Somehow our executive director got hooked up with the Benebikira Sisters in Rwanda. Two of them came to live in the center, and things snowballed from there, to use an idiom that would be incomprehensible to my Rwandan friends.
Our little center became the unofficial Rwandan embassy in Boston. We hosted guests, had countless local expatriates over for dinner and socializing, someone started a Rwandan coffee company out of the back, and I even got to meet the First Lady.
This was fewer than ten years after the genocide that ripped through Rwandan nineteen years ago this month. After Sister Anna Beata (the opinionated one who introduced me to banana liqueur) and Sister Augusta (the quieter, younger nun who was bashful about trying to speak in English) moved in, I went on what could be unappetizingly described as a “genocide kick”, reading as many books as I could about the topic.
Around this time, the movie Hotel Rwanda was released. I was able to attend an advanced screening at the movie theater on Boston Common. Most of the other people in attendance were from Rwanda. Their biggest complaint? Too much of the movie was filmed not in Rwanda but in Kenya.
We watched the movie again a few months later at the center. On the second floor there was a room with deep red walls, dark wooden cabinets and plush green chairs that my friends and I had taken to calling the sherry room, because it looked to our young eyes like a place where people would drink sherry. We rolled the projector over the oriental rug and taped a bedsheet across the glass doors that swung into the chapel in order to view the DVD.
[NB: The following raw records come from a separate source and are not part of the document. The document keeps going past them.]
DFT results

[DFT (PBEsol)] ThBeB3 (P4/mbm): net magnetic moment μ = 0.00 μB per atom
[r2SCAN+U] C2/c clinoferrosilite (ferrous metasilicate): atomic volume = 11.2 Å³/atom [experiment: FeSiO3 (Pbca): volume = 10.94 Å³/atom (diffraction)]
[r2SCAN+rVV10] Ag2Te3 (Fdd2): atomic volume = 26.4 Å³/atom
[Boltzmann equation in the hybrid HSE06, with Si's mass set to 72.6] BeSiO3 (Aem2), temperature: 300, grain: 20, mass of: Si, mass: 72.6: HSE06 Boltzmann-transport mean phonon thermal conductivity at 300 K with mass substitution on one element = 34.33 W m⁻¹ K⁻¹, maximum directional κ_lat at T = 300 K from the phonon BTE with HSE06 force constants and an artificial mass for one element = 42.24 W m⁻¹ K⁻¹, lattice thermal conductivity along the least conductive direction at 300 K (BTE, HSE06, atomic mass of one element changed) = 28.22 W m⁻¹ K⁻¹, HSE06 BTE anisotropy factor of κ_lat (max/min over directions) at T = 300 K with the mass of one atomic species changed = 1.50, average isotopically pure lattice thermal conductivity at 300 K (BTE, HSE06, atomic mass of one element changed) = 34.67 W m⁻¹ K⁻¹, HSE06-BTE average phonon linewidth normalized by frequency at 300 K with mass substitution on one element = 0.85 %
[DFT (r2SCAN)] LiPaO3 (R3c): mass per unit volume = 7.20 g cm⁻³, energy relative to competing phases = 46 meV per atom, cohesive energy = 6.63 eV per atom
[hybrid DFT (HSE06)] Zr2O3S (P4/nmm): calculated Eg = 2.74 eV
[DFT (r2SCAN)] MgZr2N3 (C2/m): calculated Eg = 0.00 eV
[r2SCAN0] Sr3Lu4O9 (P2/m): net magnetic moment μ = 0.00 μB per atom
[AMSET without the carriers' screening of phonons (r2SCAN's bands fitted to HSE06's, with spin-orbit coupling)] NaCu3TiSe4 (P-43m), temperature: 300, bands: hse06, carriers: electrons, doping: 19: S (AMSET, ne = 10¹⁹ cm⁻³, T = 300 K) = -492 μV/K, peak n-type thermoelectric power factor S²σ at 300 K from AMSET = 16.0 μW/(cm K²), n-type PF_max at 300 K (AMSET, best axis) = 16.0 μW/(cm K²), n-type power factor anisotropy at 300 K (AMSET, best-axis peak over worst-axis value at the same doping) = 1.0, peak n-type ZT at 300 K with an assumed lattice thermal conductivity = 0.37
[r2SCAN+rVV10] MgSb2I2(0001) slab (R3m): surface energy = 0.11 J/m2
[r2SCAN+rVV10] Bi2Te (P-3m1): atomic volume = 35.0 Å³/atom
[DFT (PBEsol)] TiPdSn (P-4m2): bulk modulus K = 132 GPa
[r2SCAN+rVV10] Na2LaO2 (P-3m1): bulk modulus K = 38 GPa
[DFT (PBEsol)] LiCuSb (F-43m), (111) surface: surface energy = 0.80 J/m2
[DFT (r2SCAN)] Co2Be6B(10-11) slab (P-62m) (remark: perhaps lowered by a distortion): surface energy = 1.95 J/m2
[DFT (r2SCAN)] AgInGeTe4 (I-4): bulk modulus K = 25 GPa
[hybrid DFT (HSE06)] Y2SnS4 (R-3m): calculated minimum direct energy gap = 2.01 eV, calculated band gap including spin-orbit coupling = 1.96 eV
[DFT (r2SCAN)] Nb12CdSb3 (Fm-3): net magnetic moment μ = 0.00 μB per atom
[r2SCAN's bands fitted to HSE06's (with spin-orbit coupling)] Y2Te3 (Immm), temperature: 300, bands: hse06, carriers: electrons, doping: 19: input bandgap (HSE06+SOC) = 0.58 eV
[DFT (r2SCAN)] W4ReN3 (P3m1): mass per unit volume = 17.42 g cm⁻³, energy relative to competing phases = 97 meV per atom, cohesive energy = 6.99 eV per atom, total DOS at the Fermi energy = 0.28 per eV per atom
[DFT (r2SCAN)] AlCr2Nb3O12 (P2/c): mass per unit volume = 5.32 g cm⁻³, energy relative to competing phases = 6 meV per atom, cohesive energy = 6.39 eV per atom
[DFT (r2SCAN)] ZrTiTe3 (R-3) (remark: the magnetic order is undecided): maximum local magnetic moment = 1.04 Bohr magnetons, net magnetization = 0.00 T, absolute DOS spin polarization at EF = 0.00 %
[DFT (r2SCAN)] loellingite iron diarsenide(110) slab, non-spin-polarized: surface energy = 1.66 J/m2
[DFT (r2SCAN)] TiMoSb3 (P-4c2), (113) surface: surface energy = 0.90 J/m2
[Boltzmann equation in PET-OMat, on a structure that the potential relaxed and DFT didn't] CuPtO2 (I-4m2), temperature: 300, grain: 50: four-phonon scattering rate normalized to the total rate for heat-carrying phonons at 300 K (BTE with MLP force constants) = 7.9 %, Λ at κ_cum/κL = 0.5 (MLP-based phonon BTE, 300 K) = 203.4 nm, aa component of the lattice thermal conductivity tensor at 300 K (phonon Boltzmann equation, ML interatomic potential) = 10.73 W m⁻¹ K⁻¹, bb component of the lattice thermal conductivity tensor at 300 K (BTE with MLIP force constants) = 10.73 W m⁻¹ K⁻¹, c-axis phonon thermal conductivity κph at T = 300 K (Boltzmann transport equation, MLFF) = 16.53 W m⁻¹ K⁻¹, orientationally averaged lattice thermal conductivity κ_lat with grain-boundary scattering (d = 50 nm, T = 300 K, ML potential, BTE) = 4.07 W m⁻¹ K⁻¹
[Boltzmann equation in PET-MAD, on a structure that the potential relaxed and DFT didn't] Cs2NaAlBi2 (Ibam), temperature: 300: average lattice thermal conductivity at 300 K from the Boltzmann transport equation with a machine-learned potential = 0.90 W m⁻¹ K⁻¹, lattice thermal conductivity (LTC) along the highest-LTC direction, MLFF-based BTE, 300 K = 1.50 W m⁻¹ K⁻¹, Boltzmann-transport lattice thermal conductivity κl along the poorest-conducting direction at 300 K from a machine-learned force field = 0.42 W m⁻¹ K⁻¹, lattice thermal conductivity anisotropy ratio κ_max/κ_min at 300 K (BTE, machine-learned potential) = 3.57, isotopically pure mean κL at 300 K (MLIP, BTE) = 0.90 W m⁻¹ K⁻¹, MLIP-predicted mean relative line width of the phonon modes at 300 K from the Peierls-Boltzmann equation = 1.85 %
[DFT (r2SCAN)] AgCrP2S6 (R3): bulk modulus K = 40 GPa
[r2SCAN's bands fitted to HSE06's (with spin-orbit coupling)] Au3SbS3 (R3c), temperature: 600, bands: hse06, carriers: electrons, doping: 19: input bandgap (HSE06+SOC) = 1.65 eV
[r2SCAN+rVV10] HfBeB (P-6m2): atomic volume = 11.2 Å³/atom
[DFT (r2SCAN)] GeSi4Se6 (F-43m): shear elastic modulus = 26 GPa, Young's modulus E = 63 GPa
[hybrid DFT (HSE06)] half-Heusler TiNiGe (F-43m): HSE06 Fermi surface complexity factor for electrons = 4.3, smallest principal electron effective mass (HSE06) = 0.68 m₀, me* (HSE06, heaviest direction) = 0.68 m₀, smallest HSE06 direct gap between the first and second conduction bands near the band edge = 1.03 eV, assured Fermi surface complexity factor for electrons from HSE06 = 4.3, assured electron DOS mass mde calculated with the HSE06 hybrid functional = 1.79 m₀
[r2SCAN+rVV10] MgBe4Te4S (P3m1): formation energy = -0.70 eV per atom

Sister Augusta sat at my feet while I curled up in one of the chairs. She had lost her entire family in the genocide. As far as I knew, the only picture she had of her family was of their corpses, cleaned and prepared for burial after they had been slaughtered. As we watched the film for a second time my heart nearly tore out of my chest. All I wanted to do was make the pain of her loss go away. All I wanted to do was love her out of sadness. But she had been through hell, and for the first time in my life I was struck by my own impotence in undoing such tragedy.
Both sisters have long since returned to their homeland, and I too feel a million miles away from the sherry room, from community living, and from my early twenties. For a wedding a few years ago Anna Beata and another of the sisters came back to Boston, singing at traditional Rwandan blessing to celebrate the marriage of two of my closest friends. They still visit from time to time, and I cling to the hope of one day travelling to Africa to visit them.
In the intervening years I have learned more about loss and grief and the helplessness of love. I have learned about having your foundations shaken and having everything you thought you knew fall apart around you. Still, I don’t understand what they lived through, not only because of its magnitude but because of its distance in time and place. Though I hold them in my heart I can’t quite hold their sorrow, not through fault of my own but because I’m not part of their world.
For a primer on the Rwandan genocide, I highly recommend We wish to inform you that tomorrow we will be killed with our families by Philip Gourevitch, Shake Hands with the Devil by Romeo Dallaire, and the section on Rwanda in A Problem from Hell: America in the Age of Genocide by Samantha Power.
frankralbovs says
This is, perhaps, the most moving, inspirational, and healing words that I have read this year. Particularly at a time when I am struggling with my loss of 2 years ago, and knowing, to some extent, but in an imperfect way, what my beautiful sisters and brothers in Africa have faced and continue to face. You are a special writer and channeler of God’s message of hope, survival, and goodness, Margaret… keep on, and know that your life and writings are vitally helpful to many.